Note that, while it is common to declare server-named queues as :exclusive, it is not necessary.

Reserved Queue Name Prefix

Queue names starting with "amq." are reserved for server-named queues and queues for internal use by the broker. Attempts to declare a queue with a name that violates this rule will result in a channel-level exception with reply code 403 (ACCESS_REFUSED) and a reply message similar to this:

ACCESS_REFUSED - queue name 'amq.queue' contains reserved prefix 'amq.*' 

This error results in the channel that was used for the declaration being forcibly closed by RabbitMQ. If the program subsequently tries to communicate with RabbitMQ using the same channel without re-opening it then Bunny will raise a Bunny::ChannelAlreadyClosed error.

Queue Re-Declaration With Different Attributes

When queue declaration attributes are different from those that the queue already has, a channel-level exception with code 406 (PRECONDITION_FAILED) will be raised. The reply text will be similar to this:

PRECONDITION_FAILED - parameters for queue 'bunny.examples.channel_exception' in vhost '/' not equivalent 

This error results in the channel that was used for the declaration being forcibly closed by RabbitMQ. If the program subsequently tries to communicate with RabbitMQ using the same channel without re-opening it then Bunny will raise a Bunny::ChannelAlreadyClosed error. In order to continue communications in the same program after such an error, a different channel would have to be used.

Queue Life-cycle Patterns

According to the AMQP 0.9.1 specification, there are two common message queue life-cycle patterns:

• Durable queues that are shared by many consumers and have an independent existence: i.e. they will continue to exist and collect messages whether or not there are consumers to receive them.
• Temporary queues that are private to one consumer and are tied to that consumer. When the consumer disconnects, the message queue is deleted.

There are some variations of these, such as shared message queues that are deleted when the last of many consumers disconnects.

Let us examine the example of a well-known service like an event collector (event logger). A logger is usually up and running regardless of the existence of services that want to log anything at a particular point in time. Other applications know which queues to use in order to communicate with the logger and can rely on those queues being available and able to survive broker restarts. In this case, explicitly named durable queues are optimal and the coupling that is created between applications is not an issue.

Another example of a well-known long-lived service is a distributed metadata/directory/locking server like Apache Zookeeper, Google's Chubby or DNS. Services like this benefit from using well-known, not server-generated, queue names and so do any other applications that use them.

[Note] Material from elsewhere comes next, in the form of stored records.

# Neural-network predictions for known or invented materials

Crystal, Theory, Interfacial energy [J/m^2]
α-FeSi2/ZnO(000-1) Schottky contact, ML-r2SCAN, -2.12
NbCrN on InAlP2(001), ML-r2SCAN, 0.26
Lu/6H-SiC(0001) Schottky contact, ML-r2SCAN, 0.44
Cr3Si/AlAs(001) Schottky contact, ML-r2SCAN, 2.22
FeAl/GaN(000-1) Schottky contact, ML-r2SCAN, 0.40
LaPt5/N-terminated diamond(110) Schottky contact, ML-r2SCAN, 5.07
Zr5Ge3 on InAs(110), ML-r2SCAN, 0.10
RhGa/InAs(110) Schottky contact, ML-r2SCAN, 0.90
BaGe/GaAs(001) Schottky contact, ML-r2SCAN, -0.46
RhO2 on ZnTe(001), ML-r2SCAN, -1.25
V2Ga5 on InAs(110), ML-r2SCAN, 1.07
PdCu on Si(110), ML-r2SCAN, -1.19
Cs2KRuS4 (I-4) by ML-DFT (r2SCAN) -> c-axis hole mass mh,c 7.5 mₑ
tetragonal HgB2Te4 (I-4) by ML-r²SCAN+rVV10 -> c-axis hole mass mh,c 0.64 mₑ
Estimates from a network trained on simulations (not first-principles results)

With ML-RPBE, we obtain for Nb₄S₄Ti (0 1 0) in No. 8 an energy of sulfur adsorption with the revised Perdew–Burke–Ernzerhof (RPBE) functional of -2.1 eV.
Calculations on P₃Pt₇Th₁₀ in No. 193 with ML-r2SCAN meta-GGA yield a Drude plasma energy ħΩ_p of 2.2 eV.
Calculations on In0.25Al0.1875Ga0.5625As/GaAs on InP(001) with ML-HSE06 + spin-orbit coupling (remark: this method failed a lab check) yield a conduction band offset (GaAs relative to In₀.₂₅Al₀.₁₈₇₅Ga₀.₅₆₂₅As) of 0.0 eV.
With ML-r2SCAN+rVV10, we obtain for amorphous W43N52O5 at 2.488 g/cm³ (remark: a learned potential made the glass) a ΔE_f of -0.3 eV/atom.
Calculations on Rb3CuNi2Te3 in Pmna with ML-HSE06 hybrid DFT yield a predicted band gap of 1.5 eV.
With ML-DD-RSH-CAM, we obtain for a vacant O site in O₇Si₂Y₂ in No. 227 (remark: further charges may be stable) a (+1/0) level relative to the valence band maximum of 5.4 eV.
Calculations on the PbHf₀.₇₅Ge₀.₂₅O₃/PbZr₀.₅Ti₀.₅O₃ interface, strained to KNbO₃ (001) with an ML model of a dielectric-dependent hybrid + spin-orbit coupling (remark: this method failed a lab check) yield a valence band offset (PbHf₀.₇₅Ge₀.₂₅O₃ relative to PbZr₀.₅Ti₀.₅O₃) of -0.2 eV.
Calculations on CuIn₂N₂O₂Ra in No. 2 with ML-r2SCAN meta-GGA yield a mean κ_lat at 300 K with no phonon–isotope scattering (r2SCAN phonon BTE) of 3 W/mK.
With ML-r2SCAN+rVV10 with HSE06 band edges, we obtain for zinc germanium nitride (010) on a trigonal silica(101̄0) substrate a valence band offset (ZnGeN₂ relative to SiO₂) of 2.1 eV.
With ML-r2SCAN meta-GGA, we obtain for Na2Cu(OH)4 in Pna21 a CBM effective mass of 15 m_0.
With ML-r2SCAN+rVV10, we obtain for a single Cl ↔ N site swap in AsCl₇NTa in No. 14 (charge: 0) a total energy change on exchanging the positions of two nearby atoms of 3.0 eV.
Calculations on zinc(0001) bonded to rock salt-structured magnesium oxide (110) with ML-r2SCAN+rVV10 with HSE06 band edges yield an n-SBH of 2.8 eV.
Calculations on KPS₄Sn in No. 14 with ML-r2SCAN+rVV10 yield a shear modulus μ of 8 GPa.
With ML-r2SCAN meta-GGA, we obtain for Al₅MnSc₂ in No. 139 a room-temperature resistivity of 22 uOhm cm.
With ML-r2SCAN meta-GGA, we obtain for MgHf5Ir6 in Immm a predicted band gap of 0.0 eV.
Calculations on Li10MnZn4CoBiO15 in P-1 with ML-r2SCAN meta-GGA yield a predicted band gap of 0.7 eV.
Calculations on Fm-3m LiBr(100) on Cm ScAl3N4(010) [wurtzite (11-20)] with ML-r2SCAN+rVV10 with HSE06 band edges yield a valence band offset (LiBr relative to ScAl₃N₄) of -0.9 eV.
With ML-r2SCAN meta-GGA, we obtain for In₃Ni₂Y₃ (101̄0) in No. 189 a work function of 3.7 eV.
With ML-r2SCAN meta-GGA, we obtain for amorphous Sr52Sb48 oxynitride with 40% N (remark: a learned potential made the glass) a predicted band gap including tail states of 2.2 eV.
With ML-r2SCAN meta-GGA, we obtain for Se₄TaTl₃ (1 1 0) in No. 217 a VBM depth below vacuum of 5.4 eV.
With ML-r2SCAN meta-GGA, we obtain for GeMg₂P₄Sn in No. 82 a formation energy from the elements of -0.4 eV/atom.
With ML-r2SCAN+rVV10, we obtain for the (100) surface of CsLaGa2Te3 in C2 a VBM depth below vacuum of 3.2 eV.
Calculations on the In₀.₄₃₇₅Al₀.₅₆₂₅As/germanium interface, strained to Si₀.₅Ge₀.₅ (001) with ML-HSE06 + spin-orbit coupling (remark: this method failed a lab check) yield a conduction band offset (Ge relative to In₀.₄₃₇₅Al₀.₅₆₂₅As) of 0.0 eV.
Calculations on Ag₅Br₂PSe₄ in No. 38 with ML-HSE06 hybrid DFT yield a predicted band gap of 1.7 eV.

At the ML-r2SCAN with HSE06 band edges level, a Re₂P contact on InGaP₂ (001) (remark: this method failed a lab check) shows an n-type SBH of 0.81 eV.
At the ML-r2SCAN with HSE06 band edges level, a Pd₂As contact on InP (100) (remark: this method failed a lab check) shows an n-type SBH of 0.45 eV.
According to ML-r2SCAN with HSE06 band edges, an IrGa contact on AlGaN₂ (101̄0) (remark: this method failed a lab check) has an n-type SBH of 1.89 eV.
At the ML-r2SCAN with HSE06 band edges level, EuSi2 on Si(001), with segregated Er (remark: this method failed a lab check; 4f levels left out) shows an n-type SBH of 0.34 eV.
According to ML-r2SCAN with HSE06 band edges, AuCu3 on CdSe(0001) (remark: this method failed a lab check) has an n-type SBH of 0.04 eV.
According to ML-r2SCAN with HSE06 band edges, a La₂Sn₅ contact on Si (110) (remark: this method failed a lab check) has an n-type SBH of 0.65 eV.
According to ML-r2SCAN with HSE06 band edges, a VRh contact on ZnSe (001) (remark: this method failed a lab check) has an n-type SBH of 1.23 eV.
According to ML-r2SCAN with HSE06 band edges, a Ti₃Cu₄ contact on InAs (100) (remark: this method failed a lab check) has an n-type SBH of -0.45 eV.
At the ML-r2SCAN with HSE06 band edges level, YPb3 on α-Ga2O3(0001) (remark: this method failed a lab check) shows an n-type SBH of 0.43 eV.
According to ML-r2SCAN with HSE06 band edges, an YIr₂ contact on Ge (111) (remark: this method failed a lab check) has an n-type SBH of 0.47 eV.
According to ML-r2SCAN with HSE06 band edges, a ZrAl₃ contact on InP (100) (remark: this method failed a lab check) has an n-type SBH of 0.24 eV.
According to ML-r2SCAN with HSE06 band edges, a TiAl₃ contact on 4H-SiC (0001̄) (remark: this method failed a lab check) has an n-type SBH of 2.23 eV.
At the ML-r2SCAN level, PdPt2Sn4 (C2/m) shows a predicted band gap of 0.00 eV.
At the ML-r2SCAN level, CaK7Na3Sb4 (R3m) shows a predicted band gap of 1.35 eV.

A different sort of scenario is in "a cloud setting" when some kind of worker/instance might start and stop at any time so that other applications cannot rely on it being available. In this case, it is possible to use well-known queue names, but a much better solution is to use server-generated, short-lived queues that are bound to topic or fanout exchanges in order to receive relevant messages.

Imagine a service that processes an endless stream of events — Twitter is one example. When traffic increases, development operations may start additional application instances in the cloud to handle the load. Those new instances want to subscribe to receive messages to process, but the rest of the system does not know anything about them and cannot rely on them being online or try to address them directly. The new instances process events from a shared stream and are the same as their peers. In a case like this, there is no reason for message consumers not to use queue names generated by the broker.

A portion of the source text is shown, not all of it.